There are some impressive winning streaks going on around the NFL right now. Just yesterday, both the Eagles and the Saints extended their streaks to a league-high eight games. The Vikings have also won six in a row in the NFC.
Three teams in the AFC have streaks of four wins or more as well, and two of them are the Pittsburgh Steelers and the New England Patriots, the owners, jointly, of the best record in the AFC, and of the second-best record in the league overall.
Between now and four weeks from yesterday, when they face off, both teams have three games on the docket against teams who have a .500 record or worse, which means that both teams have a reasonable shot of taking a winning streak approaching double digits into the contest.

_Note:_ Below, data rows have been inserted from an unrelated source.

orthorhombic FeSbO4 (space group Cmmm), [010] axis strained uniaxially by +1.2%; GGA-PBEsol; net spin moment 0.00 μB per atom
Au2BaSnO4 (space group P-3m1); GGA-PBE; ρ 7.467 g/cc; mean distance to the closest neighbouring atom 2.098 Å; length of lattice vector a 3.837 Å; unit-cell parameter c 12.45 Å; average distance from the Ba site to its 6 nearest neighbors 2.623 Å
Co9Cu5 (space group P3m1), -0.8% biaxial strain in the (0001) plane; MEAM (force field); ΔE vs. the undeformed cell 1.521 meV atom⁻¹; mean in-plane stress (negative in compression) -2.721 GPa
tetragonal ZrCdCu2Se4 (space group I-42m); GGA-PBE; computed electronic band gap 0.80 eV
rhombohedral W2Ta3C5 (space group R-3m), +1.8% shear, axes [1-100] and [11-20]; PET-OMat-S (machine-learned potential); ΔE vs. the undeformed cell 1.896 meV atom⁻¹; τ 3.053 GPa
cubic AlCu2Ni (space group F-43m), pressure: 3 GPa; GGA-PBEsol; length of lattice vector a 5.672 Å; ρ 7.744 g/cc; mean distance to the closest neighbouring atom 2.456 Å; minimum distance from Al to its nearest neighbors 2.456 Å; d_max from Al to its first coordination shell 2.456 Å; ΔV/V0 -1.710 %
marcasite-type RuSb2, (001) in-plane biaxial strain of -1.2%; GGA-PBE; ΔE vs. the undeformed cell 6.294 meV atom⁻¹; mean in-plane stress (negative in compression) -3.868 GPa
Sn3GeS2Se6 (space group P-3m1); LDA; computed electronic band gap 0.00 eV
monoclinic TiSiO4 (space group P2), (001) biaxial strain, ε∥ = +3.6%, ε⊥ = 0; GGA-PBE; ΔE vs. the undeformed cell 18.43 meV atom⁻¹; mean in-plane stress (negative in compression) 5.972 GPa
tetragonal CuNaSe (space group P4/nmm); LAK; formation energy from the elements -0.72 eV/atom
orthorhombic CoMnY3 (space group Pnnm); GGA-PBE; largest single-site spin moment (m_max) 2.620 Bohr magnetons
tetragonal Sc2O2Se (space group I4/mmm), pressure: 10 GPa; GGA-PBEsol; cell volume per atom 13.3 Å³ per atom
trigonal NbTaCN (space group P3m1), [0001] axis strained uniaxially by +1.5%; LDA (VWN); density of states within about 0.2 eV of the Fermi energy 0.584 states/eV per atom; average band velocity magnitude at EF 3.793 10⁵ m/s
tetragonal MoWO6 (space group P4/mmm), pressure: 8 GPa; GGA-PBEsol; ΔV/V0 -3.119 %
trigonal TaSi3C4 (space group P3m1); r²SCAN; density of states within about 0.2 eV of the Fermi energy 0.293 states/eV per atom
SnTaSe4, free-standing 2D crystal; r²SCAN; density of states within about 0.2 eV of the Fermi energy 0.376 states/eV per atom
tetragonal TiHfO4 (space group I-4m2), pressure: 15 GPa; GGA-PBE; computed electronic band gap 2.20 eV [experiment: TiHfO4 (orthorhombic, Pbcn): optical gap 3.42 eV (film, annealed, indirect allowed transition, XPS Hf:Ti 0.38:0.62, optical absorption)]
tetragonal AlZn2CuSe4 (space group I-42m); GGA-PBE; average electron effective mass 0.10 m_e
rhombohedral TaBiBa2O6, (0001) in-plane biaxial strain of -1%; GGA-PBE; length of lattice vector a 6.093 Å; unit-cell parameter c 15.02 Å; ρ 7.848 g/cc; mean distance to the closest neighbouring atom 2.189 Å; minimum distance from Ba to its nearest neighbors 2.736 Å; d_max from Ba to its first coordination shell 2.736 Å
GeSiS4 (space group I-4); GGA-PBE; hole effective mass (harmonic mean over directions) 1.320 m_e
Sn4Se3STe4, free-standing 2D crystal, biaxially strained in plane by +2%; GGA-PBE; mean distance to the closest neighbouring atom 2.813 Å; thickness between the outermost atoms 3.359 Å; minimum distance from Sn to its nearest neighbors 2.691 Å; d_max from Sn to its first coordination shell 2.960 Å
MoSeTe, free-standing 2D crystal, biaxially strained in plane by -2.4%; GGA-PBEsol; wavenumber of the lowest-lying optical phonon at the Brillouin zone centre (negative if imaginary) 138.0 cm⁻¹
monoclinic AlGa3In2P6 (space group Cm), (100) biaxial strain, ε∥ = +1.6%, ε⊥ = 0; PET-MAD-S 1.6 (machine-learned potential); ΔE vs. the undeformed cell 6.209 meV atom⁻¹; mean in-plane stress (negative in compression) 2.712 GPa
pre-perovskite PbTiO3 (space group I4/m), -2.25% biaxial strain in the (110) plane, other dimensions held; GGA-PBE; average electron effective mass 1.17 m_e
tetragonal InSc2YN4 (space group I4/mmm), [110] axis strained uniaxially by -4.5%; GGA-PBE; ΔE vs. the undeformed cell 25.96 meV atom⁻¹; uniaxial stress (+ tensile, − compressive) -14.78 GPa
trigonal GaInNSb (space group P3m1); WC; density of states within about 0.2 eV of the Fermi energy 0.276 states/eV per atom
GeSc2Te4 (space group I-4m2); GGA-PBEsol (remark: doubtful: the gap is so narrow that the bands may be crossed or inverted); computed electronic band gap 0.08 eV
rhombohedral Mo3WNb3 (space group R3m), (0001) in-plane biaxial strain of +2%; PET-OMAD-S (machine-learned potential); cell volume per atom 17.2 Å³ per atom
cubic AuCa2N (space group Fm-3m), pressure: 7.5 GPa; GGA-PBE (remark: doubtful: the gap is so narrow that the bands may be inverted); hole effective mass (harmonic mean over directions) 0.217 m_e
cubic SnCu2Ag (space group Fm-3m), (111) in-plane biaxial strain of +3%; GGA-PBE; density of states within about 0.2 eV of the Fermi energy 0.240 states/eV per atom; average band velocity magnitude at EF 10.91 10⁵ m/s; ΔE vs. the undeformed cell 14.52 meV atom⁻¹; mean in-plane stress (negative in compression) 4.691 GPa
ZnHfO3 (space group R3c); SevenNet-0 (machine-learned potential) (remark: without LO-TO splitting); highest phonon wavenumber at q = 0 (without LO–TO splitting) 729 cm⁻¹
GeS, free-standing 2D crystal; GGA-PBEsol; E_vac − E_VBM 4.56 eV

Computed values

| compound | symmetry | system | experimental value | method | remark | ionization energy [eV] |
|---|---|---|---|---|---|---|
| CuRbCl<sub>3</sub> | #15 | (0 0 1) face, Cl termination above Rb, from the bulk band edges | - | HSE06 | - | 7.05 |
| FeCo<sub>2</sub>O<sub>4</sub> | #74 | (0 0 1) face, half a layer of Co termination above 2 O, from the bulk band edges | - | r2SCAN+U | - | 4.81 |
| NaHoSe2 | R-3m | (10-14) surface, ending in NaHoSe2 over NaHoSe2, from the bulk band edges | - | r2SCAN+rVV10 | 4f levels left out | 5.27 |
| beta-TiBa<sub>2</sub>O<sub>4</sub> | - | (0 1 1) face, O termination above O and Ba, from the bulk band edges | - | HSE06 | - | 5.76 |
| BiCsGeS<sub>4</sub> | #14 | (1 0 0) face, BiS<sub>2</sub> termination above S, from the bulk band edges | - | HSE06 | - | 6.00 |
| Pb<sub>3</sub>O<sub>3</sub>H<sub>2</sub>I<sub>2</sub> | #12 | (1 0 0) face, I termination above Pb, from the bulk band edges | - | r²SCAN | - | 6.19 |
| monoclinic ErO(OH) | - | (001) surface plane, terminated by O over H, from the bulk band edges | - | r²SCAN | 4f levels left out | 4.82 |
| SnZn<sub>2</sub>GeP<sub>4</sub> | #82 | (0 0 1) face, half a layer of P termination above ZnGe, from the bulk band edges | - | HSE06 | - | 5.85 |
| SrNaBO<sub>3</sub> | #14 | (0 0 1) face, Na termination above O, from the bulk band edges | - | HSE06 | - | 5.14 |
| CsLaS<sub>2</sub>O<sub>8</sub> | #14 | (1 0 -1) face, half a layer of O termination above half a layer of O, half a layer of O, S, half a layer of O, CsLaO, S, O, O, O, O, O, O, S, CsLaO and 2 O, from the bulk band edges | - | r²SCAN | - | 7.69 |
| Hf<sub>2</sub>Ag<sub>3</sub>F<sub>14</sub> | #2 | (1 1 0) face, F termination above Ag, from the bulk band edges | - | HSE06 | - | 9.28 |
| SnSi<sub>2</sub>O<sub>6</sub> | #15 | (1 0 0) face, O termination above Sn, from the bulk band edges | - | r²SCAN | - | 8.59 |
| Gd3ScO6 | R-3 | (21-34) surface, ending in GdO over GdO and O, from the bulk band edges | - | r²SCAN | - | 5.24 |
| Sr<sub>2</sub>LiNH<sub>2</sub> | #62 | (1 0 1) face, SrH termination above H, from the bulk band edges | - | HSE06 | - | 3.15 |
| Ga<sub>4</sub>CdP<sub>4</sub>S | #160 | (01-120) face, S termination above CdGa<sub>4</sub>P<sub>4</sub>, from the bulk band edges | - | HSE06 | - | 5.87 |
| Sr2Ag(AsO4)2 | C2/m | (310) surface, ending in 2 O over O, from the bulk band edges | - | HSE06 | - | 7.28 |
| NiNaK<sub>2</sub>F<sub>6</sub> | #139 | (1 0 0) face, 2 F termination above K<sub>2</sub>NaNiF<sub>2</sub>, from the bulk band edges | - | r2SCAN+U | - | 7.36 |
| BaRe<sub>2</sub>O<sub>8</sub>·H<sub>2</sub>O | #2 | (0 1 0) face, half a layer of O<sub>2</sub>H<sub>4</sub> termination above O, from the bulk band edges | - | r²SCAN | - | 8.22 |
| PbCl2-type BaBrCl | - | (1 0 0) face, Cl termination above Br, from the bulk band edges | - | r2SCAN+rVV10 | - | 8.01 |
| Lu2SiO5 | P21/c | (001) surface, ending in O over half a plane of Lu2Si2O2, O, O and O, from the bulk band edges | - | HSE06 | - | 8.90 |
| ZnCdTe<sub>2</sub> | #115 | (1 1 2) face, Te termination above CdZn, from the bulk band edges | - | r2SCAN+rVV10 | - | 5.38 |
| TiGeTe<sub>6</sub> | #12 | (1 0 0) face, 2 Te termination above 2 Te and Te, from the bulk band edges | - | HSE06 | - | 4.95 |
| LiGdCl4 | I41/a | (112) surface, ending in half a plane of Cl over Cl, half a plane of Cl and Cl, from the bulk band edges | - | r²SCAN | - | 8.45 |
| Sr3ZnCoO6 | C2/c | (110) surface, ending in O over SrZn, O, Sr and O, from the bulk band edges | - | r2SCAN+U | - | 4.50 |
| Lu2O3 | Ia-3 | (111) surface, ending in 3 O over 3 O and 3 O, from the bulk band edges | - | r²SCAN | - | 6.08 |
| antimonselite (Sb<sub>2</sub>Se<sub>3</sub>) | - | (2 0 1) face, Se termination above Sb, from the bulk band edges | Sb2Se3 (orthorhombic, Pbnm setting, Pnma): ionisation energy 5.13 eV ((100) face, XPS valence band edge and secondary electron cut-off) | r2SCAN+rVV10 | - | 5.32 |
| alpha-ZnP2 | P43212 | (101) surface, ending in ZnP over P, from the bulk band edges | - | r²SCAN | - | 5.52 |
| Ge<sub>8</sub>Se<sub>7</sub>S | #2 | (1 -1 2) face, 4 Se termination above Se<sub>3</sub>S, from the bulk band edges | - | r2SCAN+rVV10 | - | 5.31 |
| ReRbO<sub>4</sub> | #88 | (1 1 2) face, O termination above O and O, from the bulk band edges | - | HSE06 | - | 8.74 |
| chalcopyrite MgSiP<sub>2</sub> | - | (1 1 0) face, P termination above MgSi, from the bulk band edges | - | HSE06 | - | 5.90 |
| mawsonite SnFe<sub>2</sub>Cu<sub>6</sub>S<sub>8</sub> | - | (1 1 1) face, Cu<sub>2</sub>FeSnS<sub>4</sub> termination above Cu<sub>4</sub>FeS<sub>4</sub>, from the bulk band edges | - | r²SCAN | - | 5.49 |
| V<sub>4</sub>OF<sub>11</sub> | #1 | (0 1 0) face, 2 F termination above V<sub>2</sub>OF, from the bulk band edges | - | r2SCAN+U | - | 7.58 |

Since being embarrassed at home by the Jacksonville Jaguars—the other team with a streak of at least four wins in a row—the Steelers have won their past five games, including a convincing 40-17 throttling of the Titans on Thursday that saw them pull away in the second half for their first impressive scoring total of the season.
With the Patriots dominating a hapless Raiders team that couldn’t help but repeatedly and literally drop the ball, New England has now won six consecutive games after falling to 2-2 through the first four weeks of the season.
Needless to say, something has got to give. As I’ve talked about earlier, if either team loses a game between now and then, it is almost assured to come at the hands of a division rival, as the Steelers’ next three games include two division opponents, while all five of New England’s remaining games outside of Pittsburgh are within their division.
It’s worth noting that these were the two streaky teams in the AFC down the stretch last year, as well. Both the Steelers and the Patriots won their final seven games of the regular season entering the playoffs, though Pittsburgh finished with an 11-5 record while New England capped off a 14-2 season.
Both teams have a history of finishing strong. At least when they have to. Most seasons under Mike Tomlin in Pittsburgh, for example, have finished by going 6-2 or better during the back half of the schedule, and, well, the Patriots usually only lose two to four games all season. They’ve only lost more than four games with Tom Brady three times, winning 12 or more 11 times, all the 11 best records in team history.
There are a lot of parallels between these two franchises over the course of the past decade and a half or so, not the least of which being consistent—or relatively consistent—success. It is no surprise to find them once again seemingly on a path toward deciding the fate of the AFC against one another.